Prof. Dr. Thomas Sattelmayer
Technische Universität München
Lehrstuhl für Thermodynamik


Prof. Vince McDonell
University of California, Irvine
Combustion Laboratory

Environmentally-Friendly Power Generation through Safe and Reliable Combustion of Hydrogen-Rich Fuels

Due to the absence of climate-damaging carbon dioxide emissions and low nitrogen oxide emissions, lean premixed combustion of hydrogen in gas turbines contributes to sustainable power generation in the future. However, this technique involves the risk of uncontrolled flame flashbacks from the combustion chamber into the premixing region. This safety-critical phenomenon has been investigated in depth during experimental studies at both the Technische Universität München (TUM) and the University of California in Irvine (UCI). Furthermore boundary layer flashback of generic burner configurations at low pressure has been investigated numerically with open source software at the TUM. On this basis boundary layer flashback of realistic burner configurations at elevated pressure will be investigated within this joint effort. In this process it will also be determined whether commercial fluid dynamics software used in the gas turbine industry is capable of modelling boundary layer flashback.

 

Primary project: Environmentally-Friendly Power Generation through Safe and Reliable Combustion of Hydrogen-Rich Fuels

 

Final Report

The capability of large eddy simulations to model unconfined boundary layer flashback was investigated during the cooperation project with the University of California in Irvine (UCI).

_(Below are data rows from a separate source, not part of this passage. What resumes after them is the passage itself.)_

We ran GGA-PBEsol on a (001) film of LiAg (about 9 Å thick, with Cd for the outermost Ag) (remark: doubtful) and found that its density of states N(E) averaged over approximately EF ± 0.2 eV is 0.501 states/eV per atom. When a SnC(001) slab (#58) (thickness t = 5.3 Å) is calculated with PW91, the density of states N(E) averaged over approximately EF ± 0.2 eV is 0.478 states/eV per atom. When a Zr4PtZn(100) slab (#12) (thickness t = 10.7 Å) is calculated with LDA, the density of states N(E) averaged over approximately EF ± 0.2 eV is 1.146 states/eV per atom. When Nb4As3P (Cm) is calculated with r²SCAN, the density of states N(E) averaged over approximately EF ± 0.2 eV is 0.143 states/eV per atom. When a (001)-cut slab of WMo2 (~13 Å thick ({110} of the parent cubic lattice), outermost Mo replaced by Co) is calculated with PW91, the density of states N(E) averaged over approximately EF ± 0.2 eV is 1.081 states/eV per atom, the spin polarization P close to the Fermi level is -33.57 % and the largest local magnetic moment (spin contribution) is 1.120 μB. We ran GGA-PBE on the (010) surface of BaN2 (C2/c) (8.7 Å film) and found that its density of states N(E) averaged over approximately EF ± 0.2 eV is 0.509 states/eV per atom. We ran GGA-PBEsol on a lonsdaleite-type Sn(0001) slab (hydrogen-terminated film, 15.1 Å thick) and found that its density of states N(E) averaged over approximately EF ± 0.2 eV is 0.028 states/eV per atom and its surface energy referenced to the bulk and molecular H2 is 0.374 J m-2. When a RuO2(100) slab (#136) (thickness t = 11.2 Å) is calculated with GGA-PBE, the density of states N(E) averaged over approximately EF ± 0.2 eV is 0.623 states/eV per atom.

PBEsol predicts that the band of the umbrella of CH3 bonded to N (3 modes per cell) at the reacting site after the step Si-H* + Hf(NEtMe)4 → Si-Hf(NEtMe)3* + HNEtMe on H-saturated Si(100)-2×1 (two H per dimer, one on each Si) (cell area 1.2 nm²) (remark: not checked against measurements; the product may have lower forms) has an IIR per cell (E ⊥ surface) of 3.7 km/mol.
We ran DFT (PBEsol) on tetragonal LaB12Pb [P4/mmm, no. 123] (+1% biaxial strain in the (001) plane) and found that its strain normal to the (001) plane is -0.160 %.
Simulation summary

a-HfO₂ (6.7 OH/nm²), surface Hf atom (bonded to 6 O, and to O of the adsorbate; 3.2 Å below the adsorbate-free surface's top heavy atom) beside intact adsorbed SiMe3(OMe), coverage 0.84 per nm² | HSE06 ΔSCF on r2SCAN+rVV10 geometries (remark: its lab check passed, but had no case like this; one small patch, and a learned potential made the glass; less sure for a transition metal in a compound) | Hf 4f7/2 CLS relative to the substrate component: 0.30 eV
clean Mo(110) surface, Hf atom (bonded to 4 Cl, and to 4 Mo of the surface) of intact adsorbed HfCl4, coverage 0.89 per nm² | RPBE ΔSCF on r2SCAN+rVV10 geometries (remark: not checked against measurements; less sure for a transition metal in a compound) | hafnium 4f7/2 core-electron binding energy shift (ΔCEBE) from Hf bonded to 4 Cl in gaseous HfCl₄, after addition of the work function of the surface without adsorbate: -4.34 eV
α-cristobalite SiO₂(101) slab with single (Q3) silanols at a coverage of 4.9 nm⁻², Hf atom (in C6H18HfN3; bonded to 3 N, and to 2 O of the surface) of the adsorbed product of the step O-H* + HfCp(NMe2)3 → O-Hf(NMe2)3* + CpH, coverage 0.61 per nm² | r2SCAN ΔSCF on r2SCAN+rVV10 geometries (remark: not checked against measurements; the product may have lower forms; less sure for a transition metal in a compound) | Hf 4f7/2 BE shift vs. Hf bound to 3 N and 5 C in CpHf(NMe2)3 vapor: 0.58 eV | initial-state part of the Hf 4f7/2 shift (relative to Hf bonded to 3 N and 5 C in gaseous HfCp(NMe2)3): 0.87 eV | final-state (screening) part of the Hf 4f7/2 shift (relative to Hf bonded to 3 N and 5 C in gaseous HfCp(NMe2)3): -0.29 eV
β-Si₃N₄(0001) surface with 6.0 NH₂ and 6.0 NH groups per nm², Hf atom (in C3H12HfN3; bonded to 3 N, and to 2 N of the surface) of the adsorbed product of the step N-Hf(NH2)(NEtMe)2* + NH3 → N-Hf(NH2)2(NEtMe)* + HNEtMe (earlier: Hf(NEtMe)4 binds at N-H and loses NEtMe as HNEtMe, then NH3 replaces the grafted group's NEtMe with NH2, releasing HNEtMe), coverage 0.67 per nm² | PBEsol ΔSCF on r2SCAN+rVV10 geometries (remark: not checked against measurements; the product may have lower forms; less sure for a transition metal in a compound) | chemical shift of the Hf 4f7/2 binding energy relative to hafnium bonded to 4 nitrogen atoms in gaseous tetrakis(ethylmethylamido)hafnium: -0.79 eV
(111) face of TiN with NH filling all positions of the missing next nitrogen layer, Hf atom (in Cl3Hf; bonded to 3 Cl, and to 3 N of the surface) of the adsorbed product of the step N-H* + HfCl4 → N-HfCl3* + HCl, coverage 1.08 per nm² | RPBE ΔSCF on r2SCAN+rVV10 geometries (remark: not checked against measurements; an idealized termination; the product may have lower forms; less sure for a transition metal in a compound) | hafnium 4f7/2 core-electron binding energy shift (ΔCEBE) from Hf bonded to 4 Cl in gaseous HfCl₄, after addition of the work function of the surface without adsorbate: -5.58 eV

Compound, Symmetry, System, Functional, Ru Mössbauer isomer shift with respect to ruthenium metal [mm/s], e²qQ for Ru [mm/s], zz component of the Ru electric-field-gradient tensor in its principal axis system [×10²¹ V/m²], EFG asymmetry parameter η at the Ru site
Ca2Ru2Ga, Immm, 99Ru Mössbauer spectrum, r2SCAN, 0.05, 0.89, 11.5, 0.21
cubic TaCoRuGa, F-43m, 99Ru Mössbauer spectrum, r2SCAN, -0.15, -0.04, -0.55, 0.00
orthorhombic Co3RuGa4, Pmmm, 99Ru Mössbauer spectrum, r2SCAN, -0.55, -0.12, -1.49, 0.46
tetragonal CaRuRhAs2, I-4m2, 99Ru Mössbauer spectrum, r2SCAN, -0.56, 0.00, -0.04, 0.00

The commercial fluid dynamics software ANSYS Fluent and the open source software OpenFOAM were used for this purpose. Validation data was obtained from previous experiments with a generic tube burner. The spatial discretization of this tube burner was similar for both solvers. The same holds for the combustion-, turbulence- and diffusion models as well as for the boundary conditions and discretization schemes. Despite the elaborate modelling approach, the experimental flashback limits could not be reproduced with ANSYS Fluent. No boundary layer flashback was observed even at significantly higher equivalence ratios than in the experiments. With OpenFOAM however, boundary layer flashback was observed exactly at the experimental flashback limit. This shows that the modelling approach is generally suited for modelling unconfined boundary layer flashback. The reason for the difference between the two solvers was however not figured out during the cooperation project. This should be investigated in the future. Due to its significantly lower resource requirements, ANSYS Fluent could then be used to simulate more complex and more realistic burner configurations at elevated pressure.